There are probably worse things that can happen to you than being unable to get out of a stall in a crowded bathroom outside the stadium at a Florida-Georgia football game.

Such as waiting in line indefinitely to get into the stall.

I experienced both recently, and here’s the best way to sum up my experience: Peeeeeeeeu!

And I promise, that’s the last time I’ll say peeeeeeeeu! in this column, even when referring to the Gators’ performance on the field that day, Oct. 27.

After using the toilet in the bathroom in our parking area, I tried to slide the lock lever to make my escape from the bathroom stall, but it wouldn’t budge. Seconds turned to minutes as the line of football fans who wanted to use the stalls got longer and longer.

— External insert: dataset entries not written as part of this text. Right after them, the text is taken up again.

1.54, 13.65], [-6.54, 6.17, 13.65], [0.0, 6.17, 15.83], [2.18, 4.63, 15.83], [0.0, 3.08, 15.83], [-6.54, 9.25, 18.01], [0.0, 1.54, 18.01], [-6.54, 6.17, 18.01], [0.0, 0.0, 20.19], [2.18, 4.63, 20.19], [0.0, 3.08, 20.19], [-6.54, 9.25, 22.37], [0.0, 1.54, 22.37], [-6.54, 6.17, 22.37], [4.34, 6.17, 24.55], [2.17, 4.64, 24.55], [-0.03, 3.09, 24.53], [2.12, 3.17, 26.67], [-0.01, 1.59, 26.72], [-6.54, 6.23, 26.62], [-8.65, 6.05, 28.77], [2.16, 4.81, 28.87], [0.21, 3.04, 29.07], [-0.0, 6.14, 7.27], [-2.18, 4.61, 7.34], [-0.0, 9.21, 6.9], [-2.18, 3.11, 9.23], [-0.0, 7.67, 9.27], [-2.18, 6.2, 9.37], [0.0, 6.15, 11.51], [-2.18, 4.62, 11.5], [-0.0, 9.24, 11.46], [-2.18, 3.08, 13.65], [0.0, 7.71, 13.65], [2.18, 6.17, 13.65], [-4.36, 6.17, 15.83], [-2.18, 4.63, 15.83], [0.0, 9.25, 15.83], [-2.18, 3.08, 18.01], [0.0, 7.71, 18.01], [2.18, 6.17, 18.01], [0.0, 6.17, 20.19], [-2.18, 4.63, 20.19], [0.0, 9.25, 20.19], [-2.18, 3.08, 22.37], [0.0, 7.71, 22.37], [2.18, 6.17, 22.37], [-0.01, 6.18, 24.56], [-2.17, 4.63, 24.6], [-4.35, 3.08, 24.57], [-2.14, 3.12, 26.81], [0.01, 7.72, 26.71], [2.13, 6.23, 26.74], [0.04, 6.1, 29.25], [-2.04, 4.71, 29.4], [-4.39, 3.04, 28.91], [-6.16, 7.64, 49.23], [-4.22, 7.28, 49.0], [-1.97, 2.31, 48.93], [-4.15, 5.36, 48.02], [-1.6, 4.38, 48.84], [0.35, 7.71, 48.93], [-4.58, 10.89, 46.93], [-7.06, 7.97, 47.31], [-0.25, 7.86, 47.16], [-2.46, 4.95, 47.24], [-0.61, 1.39, 47.65], [-4.08, 8.77, 47.53], [-2.97, 2.95, 47.08], [-1.91, 6.87, 47.41], [-7.09, 5.82, 46.91], [2.04, 4.03, 47.09], [-1.19, 4.31, 45.84], [0.71, 6.93, 45.88], [-3.45, 5.61, 45.56], [-1.17, 9.02, 45.95], [-1.46, 1.96, 45.57], [-3.33, 7.9, 45.6], [0.99, 4.69, 45.34], [-5.66, 5.16, 45.45], [0.65, 2.34, 45.04], [3.24, 5.92, 45.1], [-5.53, 7.54, 45.1], [-3.74, 10.03, 45.02], [-0.22, 8.03, 43.62], [-2.4, 4.94, 43.62], [-4.58, 11.11, 43.62], [-6.76, 8.02, 43.62], [-4.69, 4.29, 43.62], [-0.12, 5.59, 43.63], [-7.28, 6.06, 43.63], [2.48, 3.82, 43.62], [-2.39, 2.6, 43.62], [-2.42, 7.28, 43.63], [-5.55, 7.43, 42.18], [-3.65, 10.13, 42.18], [0.74, 2.45, 42.18], [3.2, 5.93, 42.18], [-5.81, 5.03, 41.89], [1.01, 4.85, 41.89], [-3.35, 7.93, 41.64], [-1.45, 1.95, 41.64], [-3.62, 5.54, 41.35], [-1.16, 9.01, 41.36], [-1.19, 4.35, 41.36], [0.71, 7.05, 41.36], [-4.58, 11.12, 39.9], [-6.76, 8.03, 39.91], [-0.22, 8.02, 39.91], [-2.4, 4.94, 39.91], [-0.33, 1.21, 39.91], [-4.48, 8.68, 39.91], [-2.92, 2.98, 39.91], [-1.88, 6.9, 39.91], [-6.75, 5.69, 39.91], [1.95, 4.2, 39.91], [-1.19, 4.35, 38.46], [0.71, 7.04, 38.46], [-3.62, 5.53, 38.46], [-1.16, 9.01, 38.46], [-1.45, 1.95, 38.17], [-3.35, 7.93, 38.18], [1.01, 4.85, 37.93], [-5.81, 5.04, 37.93], [0.74, 2.45, 37.64], [3.2, 5.92, 37.64], [-5.55, 7.44, 37.64], [-3.65, 10.13, 37.65], [-0.23, 7.99, 36.23], [-2.44, 4.95, 36.51], [-4.53, 11.15, 36.17], [-6.73, 8.07, 36.22], [-4.64, 4.38, 36.16], [-0.2, 5.59, 36.21], [-7.27, 6.08, 36.18], [2.46, 3.84, 36.2], [-2.37, 2.67, 36.24], [-2.52, 7.2, 36.22], [-5.58, 7.5, 34.7], [-3.71, 10.05, 34.79], [0.71, 2.42, 34.78], [3.27, 5.96, 34.72], [-5.87, 4.86, 34.28], [1.05, 4.9, 34.44], [-3.39, 7.85, 34.2], [-1.45, 2.07, 34.23], [-3.82, 5.44, 33.41], [-1.21, 8.75, 34.34], [-1.06, 4.47, 33.5], [0.84, 7.18, 34.19], [-4.67, 11.16, 32.52], [-6.89, 8.03, 32.76], [-0.21, 8.05, 32.76], [-2.42, 4.96, 32.29], [-0.42, 1.36, 32.39], [-4.17, 8.79, 32.28], [-2.85, 2.94, 32.48], [-1.85, 6.9, 32.6], [-6.97, 5.81, 32.67], [2.05, 4.06, 32.74], [0.39, 6.91, 31.19], [-3.14, 5.93, 30.51], [-1.1, 9.42, 31.89], [-1.87, 1.67, 30.82], [-2.68, 8.2, 30.88], [3.27, 5.75, 30.42]], "largest_force_eV_per_A": 0.088}, "notes_on_the_results": {"warnings": ["Alone, the slab of ZrCoBi has states deep in its gap, as a face that isn't fully reconstructed does. Its bare levels, the dipole and the work may therefore be far from a real surface's, and so may the line-up where the crystals hardly bond.", "Gd₃NbO₇'s bare levels, and so the dipole, are those of its partly filled plane, and may be far from a real surface's. So may the line-up, where the crystals hardly bond.", "Alone, the slab of Gd₃NbO₇ has rearranged, moving an atom of O by 1.2 Å. Its bare levels are that slab's, and the work is measured against it.", "Relaxation hadn't settled in the joined cell (0.09 eV/Å)."]}, 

{"agree": 3, "disagree": 0}, "mean_difference": -0.0233, "mean_absolute_difference_as_percent_of_the_mean_size": 2.4, "mean_absolute_difference_in_changes_between_members_as_percent_of_their_mean_size": 9.6}, "PBE0-D3(BJ) against r²SCAN+rVV10": {"on_each_member's_sign": {"agree": 3, "disagree": 0}, "on_each_pair's_order": {"agree": 3, "disagree": 0}, "mean_difference": 0.11, "mean_absolute_difference_as_percent_of_the_mean_size": 7.3, "mean_absolute_difference_in_changes_between_members_as_percent_of_their_mean_size": 19.2}}}, {"quantity": "a typical barrier, in eV", "methods_and_checks": ["Plane-wave PAW DFT in VASP 6.6.1, at Γ, in periodic amorphous cells with no surface, which a learned potential quenched or annealed and DFT relaxed. The learned potential PET-MAD searched the bonds, and r²SCAN+rVV10 repeated a few. The other methods are single points at its structures. A molecule H–Y splits across a bond M–X, to give M–Y and X–H. It reacts, with no second one to help it, and energies have no zero-point term. A top is a path's highest saddle, and its barrier counts from the lowest minimum found before it, inside the film. A lowest value is among the few bonds that DFT repeated, and a typical one is a mean over about three near the potential's median. Energies over the free gas include the strain of making room in a cell of fixed volume, which a surface would spare, and which can outweigh the bonds' own energies in a dense film or for a large molecule. At a metal, Y usually ends among several cations, of which M is only one and needn't be the nearest, so a film's different bonds can give much the same products. In a silicate X may have no second Si, so that the reaction there cuts no bridge between two Si. These reactions missed our thin check against measurements: the lowest energies of reaction were about 1.1 eV (530%) too low, the measured ones lay between our lowest and typical ones, and one of three orders was wrong. In small molecules all four functionals put such tops about 0.2 eV (15%) under CCSD(T)'s, so their agreement doesn't bound the error. A typical value is also unsure by about 0.2 eV (11 to 27%), from the choice of bonds. In films with a metal, a harder search moved values by up to 0.4 eV (about half their size), and a large molecule's typical ones by far more."], "members": [{"member": "NH₃", "note": "It's over 3 bonds. M and X stay bonded at 1 of them.", "r²SCAN+rVV10": 2.07, "r²SCAN": 2.08, "rev-vdW-DF2": 1.9, "PBE0-D3(BJ)": 2.05}, {"member": "H₂O", "note": "It's over 3 bonds. M and X stay bonded at 1 of them. A doubt at one of them: The path's own end is only 0.12 eV under its top, so the way on to the products' lowest form may pass higher.", "r²SCAN+rVV10": 1.99, "r²SCAN": 2.01, "rev-vdW-DF2": 1.84, "PBE0-D3(BJ)": 2.02}, {"member": "HF", "note": "It's over 3 bonds.", "r²SCAN+rVV10": 1.53, "r²SCAN": 1.54, "rev-vdW-DF2": 1.44, "PBE0-D3(BJ)": 1.57}], "agreement": {"margin": 0.1, "all methods": {"on_each_member's_sign": {"agree": 3, "disagree": 0}, "on_each_pair's_order": {"agree": 2, "disagree": 0, "too_close_to_tell": 1}}, "r²SCAN against r²SCAN+rVV10": {"on_each_member's_sign": {"agree": 3, "disagree": 0}, "on_each_pair's_order": {"agree": 2, "disagree": 0, "too_close_to_tell": 1}, "mean_difference": 0.0133, "mean_absolute_difference_as_percent_of_the_mean_size": 0.7, "mean_absolute_difference_in_changes_between_members_as_percent_of_their_mean_size": 1.9}, "rev-vdW-DF2 against r²SCAN+rVV10": {"on_each_member's_sign": {"agree": 3, "disagree": 0}, "on_each_pair's_order": {"agree": 2, "disagree": 0, "too_close_to_tell": 1}, "mean_difference": -0.137, "mean_absolute_difference_as_percent_of_the_mean_size": 7.3, "mean_absolute_difference_in_changes_between_members_as_percent_of_their_mean_size": 14.8}, "PBE0-D3(BJ) against r²SCAN+rVV10": {"on_each_member's_sign": {"agree": 3, "disagree": 0}, "on_each_pair's_order": {"agree": 2, "disagree": 0, "too_close_to_tell": 1}, "mean_difference": 0.0167, "mean_absolute_difference_as_percent_of_the_mean_size": 1.6, "mean_absolute_difference_in_changes_between_members_as_percent_of_their_mean_size": 11.1}}}, {"quantity": "a typical energy of reaction, in eV", "methods_and_checks": ["Plane-wave PAW DFT in VASP 6.6.1, at Γ, in periodic amorphous cells with no surface, which a learned potential quenched or annealed and DFT relaxed. The learned potential PET-MAD searched the bonds, and r²SCAN+rVV10 repeated a few. The other methods are single points at its structures. A molecule H–Y splits across a bond M–X, to give M–Y and X–H. It reacts, with no second one to help it, and energies have no zero-point term. A top is a path's highest saddle, and its barrier counts from the lowest minimum found before it, inside the film. A lowest value is among the few bonds that DFT repeated, and a typical one is a mean over about three near the potential's median. Energies over the free gas include the strain of making room in a cell of fixed volume, which a surface would spare, and which can outweigh the bonds' own energies in a dense film or for a large molecule. At a metal, Y usually ends among several cations, of which M is only one and needn't be the nearest, so a film's different bonds can give much the same products. In a silicate X may have no second Si, so that the reaction there cuts no bridge between two Si. These reactions missed our thin check against measurements: the lowest energies of reaction were about 1.1 eV (530%) too low, the measured ones lay between our lowest and typical ones, and one of three orders was wrong. In small molecules all four functionals put such tops about 0.2 eV (15%) under CCSD(T)'s, so their agreement doesn't bound the error. A typical value is also unsure by about 0.2 eV (11 to 27%), from the choice of bonds. In films with a metal, a harder search moved values by up to 0.4 eV (about half their size), and a large molecule's typical ones by far more."], "members": [{"member": "NH₃", "note": "It's over 3 bonds. M and X stay bonded at 1 of them.", "r²SCAN+rVV10": 1.18, "r²SCAN": 1.44, "rev-vdW-DF2": 1.19, "PBE0-D3(BJ)": 1.19}, {"member": "H₂O", "note": "It's over 3 bonds. M and X stay bonded at 1 of them.", "r²SCAN+rVV10": 0.4, "r²SCAN": 0.61, "rev-vdW-DF2": 0.45, "PBE0-D3(BJ)": 0.52}, {"member": "HF", "note": "It's over 3 bonds.", "r²SCAN+rVV10": 0.02, "r²SCAN": 0.19, "rev-vdW-DF2": 0.13, "PBE0-D3(BJ)": 0.22}], "agreement": {"margin": 0.1, "all methods": {"on_each_member's_sign": {"agree": 2, "disagree": 0, "too_close_to_tell": 1}, "on_each_pair's_order": {"agree": 3, "disagree": 0}}, "r²SCAN against r²SCAN+rVV10": {"on_each_member's_sign": {"agree": 2, "disagree": 0, "too_close_to_tell": 1}, "on_each_pair's_order": {"agree": 3, "disagree": 0}, "mean_difference": 0.213, "mean_absolute_difference_as_percent_of_the_mean_size": 40.0, "mean_absolute_difference_in_changes_between_members_as_percent_of_their_mean_size": 7.8}, "rev-vdW-DF2 against r²SCAN+rVV10": {"on_each_member's_sign": {"agree": 2, "disagree": 0, "too_close_to_tell": 1}, "on_each_pair's_order": {"agree": 3, "disagree": 0}, "mean_difference": 0.0567, "mean_absolute_difference_as_percent_of_the_mean_size": 10.6, "mean_absolute_difference_in_changes_between_members_as_percent_of_their_mean_size": 8.6}, "PBE0-D3(BJ) against r²SCAN+rVV10": {"on_each_member's_sign": {"agree": 2, "disagree": 0, "too_close_to_tell": 1}, "on_each_pair's_order": {"agree": 3, "disagree": 0}, "mean_difference": 0.11, "mean_absolute_difference_as_percent_of_the_mean_size": 20.6, "mean_absolute_difference_in_changes_between_members_as_percent_of_their_mean_size": 16.4}}}]}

{"agree": 3, "disagree": 0}, "mean_difference": -0.0667, "mean_absolute_difference_as_percent_of_the_mean_size": 7.0, "mean_absolute_difference_in_changes_between_members_as_percent_of_their_mean_size": 3.1}, "rev-vdW-DF2 against r²SCAN+rVV10": {"on_each_member's_sign": {"agree": 3, "disagree": 0}, "on_each_pair's_order": {"agree": 3, "disagree": 0}, "mean_difference": 0.06, "mean_absolute_difference_as_percent_of_the_mean_size": 6.3, "mean_absolute_difference_in_changes_between_members_as_percent_of_their_mean_size": 4.4}, "ωB97M-V against r²SCAN+rVV10": {"on_each_member's_sign": {"agree": 3, "disagree": 0}, "on_each_pair's_order": {"agree": 3, "disagree": 0}, "mean_difference": 0.12, "mean_absolute_difference_as_percent_of_the_mean_size": 14.1, "mean_absolute_difference_in_changes_between_members_as_percent_of_their_mean_size": 17.5}, "RPBE against r²SCAN+rVV10": {"on_each_member's_sign": {"agree": 1, "disagree": 2}, "on_each_pair's_order": {"agree": 2, "disagree": 0, "too_close_to_tell": 1}, "mean_difference": 0.687, "mean_absolute_difference_as_percent_of_the_mean_size": 72.5, "mean_absolute_difference_in_changes_between_members_as_percent_of_their_mean_size": 21.9}, "CCSD(T) on a cluster against r²SCAN+rVV10": {"on_each_member's_sign": {"agree": 2, "disagree": 0}, "on_each_pair's_order": {"agree": 1, "disagree": 0}, "mean_difference": 0.08, "mean_absolute_difference_as_percent_of_the_mean_size": 17.4, "mean_absolute_difference_in_changes_between_members_as_percent_of_their_mean_size": 50.0}}}, {"quantity": "the reaction energy, in eV", "methods_and_checks": [{"for": ["GeH₂(g) + Cl* → GeH₂Cl*", "SiCl₂(g) + Cl* → SiCl₃*"], "about": "Plane-wave PAW DFT on slabs in the DFT code, with no zero-point terms. A learned potential proposed the structures, r²SCAN+rVV10 converged them, and any other method is a single point on those. This sort of step hasn't been checked against measurements. Where 19 of our saddles' energies from the gas were set against experiments, mostly for small molecules on silicon and metals, r²SCAN+rVV10 was off by 0.38 eV on average (76% of their mean size), and too low in 18. On the same structures the error was 0.30 eV (59%) in rev-vdW-DF2, 0.28 eV (56%) in RPBE. RPBE has no dispersion term, so can put a state that dispersion binds, as it does a large adsorbed molecule, far too high. The methods' agreement is therefore also counted without it. A value “on a cluster” is a hybrid's on the slab, corrected to the named method on a cluster that is cut from it, and so isn't independent of that hybrid's."}, {"for": ["SiH₂(g) + Cl* → SiH₂Cl*"], "about": "Plane-wave PAW DFT on slabs in the DFT code, with no zero-point terms. A learned potential proposed the structures, r²SCAN+rVV10 converged them, and any other method is a single point on those. This sort of step hasn't been checked against measurements. Where 19 of our saddles' energies from the gas were set against experiments, mostly for small molecules on silicon and metals, r²SCAN+rVV10 was off by 0.38 eV on average (76% of their mean size), and too low in 18. On the same structures the error was 0.30 eV (59%) in rev-vdW-DF2, 0.28 eV (56%) in RPBE. RPBE has no dispersion term, so can put a state that dispersion binds, as it does a large adsorbed molecule, far too high. The methods' agreement is therefore also counted without it."}], "members": [{"member": "GeH₂(g) + Cl* → GeH₂Cl*", "note": "Its own record lists a doubt.", "r²SCAN+rVV10": -2.24, "CCSD(T) on a cluster": -2.17, "HSE06-D3(BJ)": -2.26, "rev-vdW-DF2": -1.92, "RPBE": -1.23, "ωB97M-V": -2.08}, {"member": "SiCl₂(g) + Cl* → SiCl₃*", "r²SCAN+rVV10": -2.05, "CCSD(T) on a cluster": -2.03, "HSE06-D3(BJ)": -2.1, "rev-vdW-DF2": -1.66, "RPBE": -0.64, "ωB97M-V": -1.91}, {"member": "SiH₂(g) + Cl* → SiH₂Cl*", "note": "Its own record lists a doubt.", "r²SCAN+rVV10": -3.29, "HSE06-D3(BJ)": -3.3, "rev-vdW-DF2": -2.99, "RPBE": -2.59, "ωB97M-V": -3.05}], "agreement": {"margin": 0.03, "all methods but CCSD(T) on a cluster and RPBE": {"on_each_member's_sign": {"agree": 3, "disagree": 0}, "on_each_pair's_order": {"agree": 3, "disagree": 0}}, "all methods": {"on_each_member's_sign": {"agree": 3, "disagree": 0}, "on_each_pair's_order": {"agree": 3, "disagree": 0}}, "HSE06-D3(BJ) against r²SCAN+rVV10": {"on_each_member's_sign": {"agree": 3, "disagree": 0}, "on_each_pair's_order": {"agree": 3, "disagree": 0}, "mean_difference": -0.0267, "mean_absolute_difference_as_percent_of_the_mean_size": 1.1, "mean_absolute_difference_in_changes_between_members_as_percent_of_their_mean_size": 3.2}, "rev-vdW-DF2 against r²SCAN+rVV10": {"on_each_member's_sign": {"agree": 3, "disagree": 0}, "on_each_pair's_order": {"agree": 3, "disagree": 0}, "mean_difference": 0.337, "mean_absolute_difference_as_percent_of_the_mean_size": 13.3, "mean_absolute_difference_in_changes_between_members_as_percent_of_their_mean_size": 7.3}, "ωB97M-V against r²SCAN+rVV10": {"on_each_member's_sign": {"agree": 3, "disagree": 0}, "on_each_pair's_order": {"agree": 3, "disagree": 0}, "mean_difference": 0.18, "mean_absolute_difference_as_percent_of_the_mean_size": 7.1, "mean_absolute_difference_in_changes_between_members_as_percent_of_their_mean_size": 8.1}, "RPBE against r²SCAN+rVV10": {"on_each_member's_sign": {"agree": 3, "disagree": 0}, "on_each_pair's_order": {"agree": 3, "disagree": 0}, "mean_difference": 1.04, "mean_absolute_difference_as_percent_of_the_mean_size": 41.2, "mean_absolute_difference_in_changes_between_members_as_percent_of_their_mean_size": 57.3}, "CCSD(T) on a cluster against r²SCAN+rVV10": {"on_each_member's_sign": {"agree": 2, "disagree": 0}, "on_each_pair's_order": {"agree": 1, "disagree": 0}, "mean_difference": 0.045, "mean_absolute_difference_as_percent_of_the_mean_size": 2.1, "mean_absolute_difference_in_changes_between_members_as_percent_of_their_mean_size": 26.3}}}]}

Peering over the side of the stall, I confessed to anybody in earshot that I was unable to free myself from one of the most sought after spaces in Jacksonville that day.

“I’ve got a screwdriver, if that will help,” said a fan, waiting in line.

Ah, once again my lack of preparedness has failed me. Note to self: Always make sure you have a screwdriver in your pocket if you go to a football game.

Fortunately, there is a god looking over my shoulder because I was able to summon all of the strength in my fingers to pry open the lock and make a dash for freedom.

Lines at the portable toilets weren’t any shorter, which was a conversation piece among the tailgaters at the game.

“He’s been gone for a long time, think we’d better notify the police?”

“How far away is the nearest kidney center?”

Later, as I was waiting in line again to use a portable potty, a young football fan toting a bag of beers made an end run around us and stopped in front of the facility.

“Please, sir, I really have to go. I will give you all these beers if you let me go ahead,” he said.

“Just go,” I said, only hoping he wouldn’t get stuck in there.

Not sure there’s a surefire way to make the waiting experience for fans in line to use the portable potties more relaxing and entertaining.

“Anybody have a Hula Hoop?” a fan said, sarcastically.

Ran into some folks who came up with a different game plan. Embracing the time-tested philosophy, “when you gotta go, you gotta go,” several guys abandoned the line and found a place behind a building to relieve themselves.

As I stood in line, I chatted with a Florida fan and offered to shake his hand, but he declined.

“I just used the wall around the corner,” he said, adding that he was only in line to be with his girlfriend, a Georgia fan.

She also had a lot to say about the lack of bathrooms, especially those for women. Sympathized with her, even if she was a Gator hater. A couple of women pleaded with men to be allowed in line for the indoor men’s restroom. No problem; chivalry ruled the moment.

A few friends of mine, seasoned veterans of many Florida-Georgia campaigns, succumbed to instant relief, the old jar in the car, to bring about the desired results. I declined, fearing the consequences of misaiming would be more painful than losing to Georgia.

The “Annual Celebration for the Repeal of Prohibition,” the late humorist Lewis Grizzard’s name for the Florida-Georgia game, isn’t the only event of its kind that’s the butt of bathroom humor.

The lack of facilities in parking areas at other large events also is a problem, said Robert Brubaker, a spokesman for the American Restroom Association, and the nonprofit organization gets complaints about the issue.

Some people are hesitant to leave their houses to go to certain events for fear they will be out of range of restrooms, Brubaker said.

Don’t have all the answers here. No doubt many tailgaters are out of control and have too much to drink at any sporting event. But there’s room for sensitivity on the part of event planners, too, to ensure that attendees have adequate access to functional restrooms and portable toilets.

Besides losing to the ’Dawgs, the only other issue that bothered me at the game was seeing campaign signs wedged into sacred tailgating grounds. Bad enough that people despoil it with their bladders, let alone with politics.

More portable toilets would be a simple solution to the tailgaters’ dilemma at the annual Florida-Georgia football game – and other events.

At least on that issue, Georgia fans I met in our parking area agreed.

Nevertheless, I won’t shake hands with them.